Dennis noted in a lengthy written statement that tenant leases “clearly outline that all residents shall be charged for damages caused by the resident” — which the family did not dispute; in fact, they provided a copy of their lease to Task & Purpose — and “residents shall be charged for all damage to the premises as a result of failure to report a problem in a timely manner,” Dennis said. “In addition, residents shall be charged for repair of drain blockages or stoppages caused by resident misuse.”
The statement went on to explain that families must attend a briefing regarding base housing before they move in and officials strongly recommend the use of comprehensive renters insurance for families living on or off base, since tenants “can be held liable for any damages sustained to their residence dependent on the coverage provided by their existing insurance policy,” said Dennis, with potential costs ranging from a “couple hundred dollars to tens-of-thousands.”

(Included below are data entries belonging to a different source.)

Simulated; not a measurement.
{"formula": "Ca4TcN5", "space_group": "I4", "property": "refractive index and optical absorption", "method": {"name": "r²SCAN by independent particles, moved to HSE06's gap, without excitons, local fields, phonons or spin–orbit coupling", "program": "dft", "known_error": "In our tests on 54 crystals with direct gaps over 1.2 eV, it missed the refractive index measured below the gap by 3% on average, while Abbe numbers were about a quarter too high, and absorption near the edge was often only half the measured."}, "notes": ["The onsets share the error of HSE06's gap. In our tests on 150 semiconductors to which it gave 1 to 4 eV, HSE06 missed the measured gap by 0.3 eV on average, and was up to about 1 eV too narrow in ionic ones.", "Coordinates of k are in the reciprocal axes of the conventional cell.", "The remaining notes are on the crystal's structure and ground state.", "The gap in r²SCAN is typically 20 to 30% too narrow, by our tests."], "values": {"refractive_index_at_long_wavelengths": 2.91, "electronic_permittivity": 8.49, "refractive_index_at_589_nm": 4.43, "refractive_index_at_589_nm_by_polarisation": {"across c": 5.04, "along c": 2.86}, "birefringence_at_long_wavelengths": 0.58, "birefringence_at_589_nm": 2.174, "abbe_number": null, "onset_of_direct_absorption_at_1_per_μm_eV": 2.07, "onset_above_band_gap_eV": 0.12, "onset_of_direct_absorption_at_10_per_μm_eV": 2.15, "direct_absorption_at_589_nm_per_μm": 5.4, "efficiency_of_an_ideal_solar_cell_0.5_μm_thick_by_direct_absorption_percent": 19.7}, "structure": {"cell": {"a": 7.4, "c": 5.04}, "sites": [["Ca", "8c", 0.1062, 0.3015, 0], ["Tc", "2a", 0, 0, 0.435], ["N", "2a", 0, 0, 0.0847], ["N", "8c", 0.0825, 0.2546, 0.5065]], "relaxed_in": "r²SCAN", "starting_structure": "a calculated one from the Alexandria database"}, "ground_state": {"method": "r²SCAN", "program": "dft", "energy_above_hull_meV_per_atom": 1, "magnetic_order": "none"}, "notes_on_the_results": {"notes": ["Every transition is moved up by 0.67 eV, which makes the least direct gap 2.07 eV, as in HSE06. The band gap in HSE06 is 1.94 eV, and without phonons nothing is absorbed between the two.", "The transition across r²SCAN's least direct gap, at a point near k = (0.1, 0.65, 0), is forbidden or nearly so: its Kane energy 2|p|²/m is under 0.01 eV. No transition at that point up to 3.0 eV higher has a mean Kane energy of 1 eV. But absorption is strong just above that gap, so the transition across the least direct gap doesn't describe the edge.", "The polarisations' onsets lie close together: their spread, from where one reaches 1 per μm to where all do, is 0.03 eV.", "Up to 9 eV, the mean ε₂, smoothed by 0.1 eV, has 5 peaks, of which the lowest in energy and the most prominent are 13 at 2.3 eV, 9.0 at 3.2 eV, 6.1 at 4.8 eV and 7.4 at 5.8 eV.", "Light of 589 nm lies above the direct gap, so the index there is the real part of a complex one, which we haven't tested and which can change fast with the wavelength. The mean index doesn't rise from 656 nm to 486, where it is 3.61 and 3.14, so it has no Abbe number.", "Sunlight (AM1.5G) offers 15.9 mA/cm² above the band gap of 1.94 eV, of which a film 500 nm thick on a mirror, with no reflection at its front, absorbs 13.1 by direct transitions. With only the radiative loss of a perfect absorber with that gap, a film's efficiency would be 19.7%."]}, "run_times": {"this_property": ["HSE06 single point with band energies (10 atoms, 6×6×6 k-mesh, bands at 4 k-points): 60 s on 16 vCPUs (Intel Xeon).", "r²SCAN single point with independent-particle optics (10 atoms, 160 k-points, 80-point k-mesh for the optics, 96 bands, k·p interpolation between the k-points): 50 s on 4 vCPUs (Intel Xeon).", "r²SCAN single point with independent-particle optics (10 atoms, 160 k-points, 1 k-point for the optics, 39 empty bands): 24 s on 4 vCPUs (Intel Xeon).", "Together these used 21 vCPU-minutes."]}}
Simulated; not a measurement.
{"formula": "HoCu4Cd", "space_group": "F-43m", "property": "surface energy and work function", "of": {"face": "(1 1 0)", "termination": "half a plane of Cu, with HoCu2Cd at 1.27 Å beneath it as cut"}, "method": {"name": "r²SCAN on a slab", "program": "our DFT code", "known_error": "In our r²SCAN tests, work functions were 0.2 eV too low on average and up to 0.7 (37 faces of 16 crystals), and five elements' mean surface energies within 21% of measurement; compounds' are untested."}, "notes": ["The surface stress is rough: in our test on one face of a metal, it went from 0.8 to 1.9 N/m with the mesh and the thickness.", "The cut leaves half of one plane on each side, and a face that ends in a whole plane can have very different values.", "The cut breaks 22.3 Cu–Cd (2.95 Å), 16.7 Cu–Cu (2.50 Å), 16.7 Ho–Cu (2.95 Å) and 5.6 Ho–Cd (3.08 Å) bonds per nm², for the two new faces together.", "The slab is bare and stoichiometric. A learned potential (PET-OMat) chose its cut and starting positions, from which r²SCAN relaxed it. A reconstruction may have been missed, and no other thickness was tried.", "The remaining notes are on the crystal's structure and ground state.", "Ho is calculated as trivalent, with its 4f electrons held in the core, so their moment and levels are left out. Its PAW file is pslibrary's, regenerated with an added f projector that was set by agreement with VASP."], "structure": {"cell": {"a": 7.122}, "sites": [["Ho", "4a", 0, 0, 0], ["Cu", "16e", 0.6242, 0.6242, 0.6242], ["Cd", "4c", 0.25, 0.25, 0.25]], "relaxed_in": "r²SCAN", "starting_structure": "a measured one from the Crystallography Open Database", "slab": {"atoms": 30, "thickness_A": 12.6, "surface_cell": {"a": 5.04, "b": 7.12, "gamma": 90.0}}}, "values": {"surface_energy_J_per_m2": 1.62, "work_function_eV": 4.21, "tensile_surface_stress_averaged_over_directions_N_per_m": 1.3, "outer_atoms_move_out_from_slab_middle_A": {"Cu": -0.24}}, "ground_state": {"method": "r²SCAN", "program": "our DFT code", "energy_above_hull_meV_per_atom": 0, "magnetic_order_without_4f_moments": "none"}, "notes_on_the_results": {"notes": ["Another cut of this face gives 1.62 J/m², as the mean of its two sides."]}, "run_times": {"this_property": ["The learned potential PET-OMat, first guess at the structure, which DFT may not use (6 atoms): 9 s on 4 vCPUs (AMD EPYC).", "The learned potential PET-OMat, screening and relaxations of candidate slabs, 4 runs (at most 112 atoms): from 39 s (1 face) to 2.5 min (7 faces) on 16 vCPUs (AMD EPYC), summing to 4.8 min.", "Our DFT code, r²SCAN relaxation in a fixed cell, 7 runs (cell with vacuum, 4 steps): from 23 s (24 atoms, 64 k-points) to 2.5 min (48 atoms, 40 k-points) on 16 vCPUs (AMD EPYC), summing to 8.8 min.", "Our DFT code, r²SCAN single point, 10 runs: from 30 s (24 atoms, 121 k-points, cell with vacuum) to 3.9 min (48 atoms, 77 k-points, cell with vacuum) on 16 vCPUs (AMD EPYC), summing to 14 min.", "Our DFT code, r²SCAN single point, 3 runs (6 atoms): from 89 s (1,936 k-points) to 2.8 min (2,288 k-points) on 4 vCPUs (AMD EPYC), summing to 6.0 min.", "Together these used 7.8 vCPU-hours.", "These runs were for 7 cuts of its faces together."]}}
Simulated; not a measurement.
{"formula": "RuIr5Ga6", "space_group": "Immm", "property": "electric field gradients and quadrupole couplings", "method": {"name": "r²SCAN", "program": "our DFT code", "known_error": "In our tests on 74 crystals, 83 quadrupole couplings of various elements lay typically 10% from the measured ones, and within 25% four times in five, though small ones can be far off."}, "notes": ["The gradients are for atoms at rest. Vzz is the tensor's principal value of largest size. A coupling is the size of eQVzz/h, for the isotope's tabulated quadrupole moment Q (Stone, IAEA, INDC(NDS)-0833, 2021). A site's number counts its element's sites in the structure's order. The gradients are calculated with harder PAW data than usual, which can change the gradients at elements other than Ir by about a tenth.", "Spin–orbit coupling is left out, which can move the gradients at and beside Ir. In our tests it moved some heavy elements' by next to nothing, and Bi's in Bi₂Se₃ by over half."], "caution": "Some of these results are doubtful; see the notes after them.", "values": {"sites": {"Ru": {"Vzz_1e21_V_per_m2": -1.27, "asymmetry": 0.75, "isotope": "101Ru", "quadrupole_coupling_size_MHz": 14.1, "highest_NQR_line_MHz": 3.9}, "Ga1": {"Vzz_1e21_V_per_m2": 0.76, "asymmetry": 0.95, "isotope": "69Ga", "quadrupole_coupling_size_MHz": 3.16, "highest_NQR_line_MHz": 1.8}, "Ga2": {"Vzz_1e21_V_per_m2": -0.57, "asymmetry": 0.16, "isotope": "69Ga", "quadrupole_coupling_size_MHz": 2.36, "highest_NQR_line_MHz": 1.18}}}, "structure": {"cell": {"a": 4.265, "b": 6.036, "c": 12.8}, "sites": [["Ru", "2a", 0, 0, 0], ["Ir", "2d", 0.5, 0, 0.5], ["Ir", "4i", 0, 0, 0.3335], ["Ir", "4j", 0.5, 0, 0.1693], ["Ga", "4h", 0, 0.2546, 0.5], ["Ga", "8l", 0, 0.2476, 0.1648]], "relaxed_in": "r²SCAN", "starting_structure": "a calculated one from the Alexandria database"}, "ground_state": {"method": "r²SCAN", "program": "our DFT code", "energy_above_hull_meV_per_atom": 0, "magnetic_order": "none"}, "notes_on_the_results": {"notes": ["At Ir2, a coarser mesh of k-points changes the gradient by 20%.", "At Ir3, a coarser mesh of k-points changes the gradient by 7%.", "By Löwdin's projections, Ir1's d orbitals hold 8.14 electrons, and dxy + dx²−y² − (dxz + dyz)/2 − dz² is 0.00, with z along the axis of Vzz; Ir2's d orbitals hold 8.14 electrons, and dxy + dx²−y² − (dxz + dyz)/2 − dz² is 0.00, with z along the axis of Vzz; Ir3's d orbitals hold 8.14 electrons, and dxy + dx²−y² − (dxz + dyz)/2 − dz² is 0.00, with z along the axis of Vzz. These counts move charge from anions to cations, so they compare only between sites with like neighbours, and to about 0.03 electron. A positive imbalance makes Vzz more positive, but uneven p orbitals, which aren't counted, often outweigh it.", "The gradient at Ir1, Ir2 and Ir3 is less sure than the known error says. In our repeats of gradients over 0.3 × 10²¹ V/m² that passed our other checks, our DFT code's and VASP's sizes differed by over a quarter at 17 of 48 sites of Ni and 12 of 44 of Ir, against 4% of all others.", "At Ru, Ga1 and Ga2, a coarser mesh of k-points may change the gradient by up to a quarter, or by 0.04 × 10²¹ V/m² where it is small.", "Where the asymmetry is near 1, Vzz's sign and axis say little."]}, "run_times": {"this_property": ["Our DFT code, r²SCAN single point with electric field gradients (12 atoms, 1,125 k-points, 800 eV cutoff): 2.5 min on 16 vCPUs (Intel Xeon).", "Our DFT code, r²SCAN single point with electric field gradients (12 atoms, 540 k-points, 800 eV cutoff): 4.2 min on 4 vCPUs (Intel Xeon).", "Our DFT code, r²SCAN single point (12 atoms, 540 k-points): 75 s on 4 vCPUs (Intel Xeon).", "Together these used 61 vCPU-minutes."]}}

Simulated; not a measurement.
{"formula": "Ca2YSbO6", "space_group": "R3", "property": "Pockels effect", "method": {"name": "r²SCAN perturbation theory for χ⁽²⁾, the Raman tensors, the Born charges and the vibrations at Γ, in a clamped cell at 0 K and at low optical frequency", "program": "The DFT code, with our own scripts for combining those by Veithen, Gonze and Ghosez's formula", "known_error": "In our tests on ten bulk crystals with gaps over 1.5 eV in r²SCAN, a main entry was typically 16% from the measured one and 0.6 to 1.3 times it, but three or four times off against films of AlN and GaN, and other entries were rougher."}, "notes": ["r is in Voigt's notation, with x along a and z along c. Symmetry gives the entries that aren't listed, and all change sign in the inverted crystal.", "Each largest value is over all polarisations of the light and directions of the field. The field's sense, which isn't given, is the one that makes r positive, and its parts' signs follow that.", "A field E changes the refractive index n by −n³rE/2.", "The values leave out spin–orbit coupling.", "The remaining notes are on the crystal's structure and ground state.", "The gap in r²SCAN is typically 20 to 30% too narrow, by our tests."], "structure": {"cell": {"a": 5.688, "c": 14.411}, "sites": [["Ca", "3a", 0, 0, 0], ["Ca", "3a", 0, 0, 0.4979], ["Y", "3a", 0, 0, 0.2253], ["Sb", "3a", 0, 0, 0.7195], ["O", "9b", 0.0085, 0.4051, 0.4576], ["O", "9b", 0.0816, 0.711, 0.2993]], "relaxed_in": "r²SCAN", "starting_structure": "a calculated one from the Alexandria database"}, "values": {"largest_r_pm_per_V": 2.32, "largest_n3r_pm_per_V": 15.7, "largest_n3r_over_the_permittivity_along_the_field_pm_per_V": 0.97, "of_the_largest_r": {"light_polarised": "along c", "field": "along c", "electrons_part_pm_per_V": 0.51, "ions_part_pm_per_V": 1.81, "clamped_permittivity_along_the_field": 16.2, "vibrations_that_give_most": [{"frequency_cm-1": 161, "part_pm_per_V": 1.19, "kinetic_energy": "67% on Ca, 12% on Sb and 11% on O"}, {"frequency_cm-1": 589, "part_pm_per_V": 0.4, "kinetic_energy": "95% on O"}]}, "r_pm_per_V": {"r33": 2.32, "r22": -0.57, "r41": 0.15, "r11": 0.13, "r51": -0.12, "r13": 0.03}, "electrons_parts_pm_per_V": {"r33": 0.51, "r22": -0.36, "r41": 0.0, "r11": 0.0, "r51": -0.07, "r13": -0.07}, "ions_parts_pm_per_V": {"r33": 1.81, "r22": -0.22, "r41": 0.15, "r11": 0.13, "r51": -0.05, "r13": 0.1}, "refractive_indices_for_light_polarised": {"across c": 1.917, "along c": 1.891}}, "ground_state": {"method": "r²SCAN", "program": "dft", "energy_above_hull_meV_per_atom": 22, "magnetic_order": "none"}, "notes_on_the_results": {"notes": ["The electrons' response keeps r²SCAN's own gap, which is about 4.7 eV on its k-mesh, though a mesh can miss the band edges. The cell is clamped, as above its acoustic resonances, so the part that a piezoelectric strain adds is left out.", "The product n³r is largest for about the same light and field as r.", "The ratio of n³r to the clamped permittivity along the field is largest for about the same light and field as r.", "The remaining notes are on the crystal's structure and ground state.", "The crystal lies 22 meV per atom above another structure of this formula, one from our own calculations in space group P2_1/c."]}, "run_times": {"this_property": ["r²SCAN DFPT Raman tensors and χ⁽²⁾ with their ground state (10 atoms, 3×3×3 k-mesh, 4×4×4 k-mesh for the density and further k-points of its own for the field's response): 44 s on 16 vCPUs (Intel Xeon).", "r²SCAN DFPT Γ-point phonons, permittivity and Born charges with their ground state (10 atoms, 4×4×4 k-mesh, further k-points of its own for the field's response): 21 s on 16 vCPUs (Intel Xeon).", "Together these used 17 vCPU-minutes."]}}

Dennis added that a comprehensive information campaign was recently launched to “educate and encourage” tenants on having a robust insurance policy. A public affairs story published on June 2, for example, suggested that renters insurance would have helped in a hypothetical case of a microwave catching on fire. But as the Salchows maintain, renters insurance didn’t help in the real-life case of their washing machine malfunctioning while they were away from home.
“This was not misuse on our behalf,” Richard said. “The water valve broke, and we were not using the washing machine inappropriately. We did have a full renters insurance policy, with liability coverage,” he added, saying that Dennis’ statement that service members should “purchase comprehensive renters insurance” was misleading.
But in the middle of moving across the country — the family is heading to a new base on the east coast — and trying to check out of their current home in time, the Salchows have decided to just pay it and get it over with, though they worry that other Marines could face similar bills with little means to pay.
“I’d love to keep fighting this but at the same time we’re in the process of closing on a house and I really want to just get this over with and move on,” said Colleen, who said their biggest fear was Richard’s security clearance being affected in the dispute. They agreed to a payment plan in late May with an upfront $3,594 payment and subsequent payments of nearly $1,800 every month until November. The agreement noted the charges were due to “flood damages.”
Even so, they can’t help thinking back to their washing machine from before the flood — the washing machine that worked perfectly until they put in a load, hit start, and it didn’t — because the house they moved into on base didn’t come with one. If Lincoln had supplied the washer and dryer, the company would have been responsible for the property damage. But because the washer was the property of the Salchows, and since the home existed in an insurance grey area — where it was located on base, but not considered government housing — that meant that it was their problem. As was the stress it brought on top of daily military life: months of back-and-forth with base housing officials and the chain of command; phone calls and live chats with insurance agents; and yet another complaint being shared widely on social media about privatized military housing.
The military community has no shortage of base housing horror stories. As a special report from Reuters found in 2018, thousands of military families in privatized military housing had been subjected to “serious health and safety hazards” that included lead poisoning risk, pest infestations, and rampant mold, prompting the Defense Department to introduce the Tenant Bill of Rights.
Despite base officials’ urging the purchase of renters insurance — which, to be clear, has many benefits and does indeed cover an extensive range of issues — Richard and Colleen believe their experience has exposed a “gap” that military leaders should be aware of and other service members need to know about.
“It is imperative that military families have an emergency fund that they can use in such an event, until a policy is offered,” Richard said.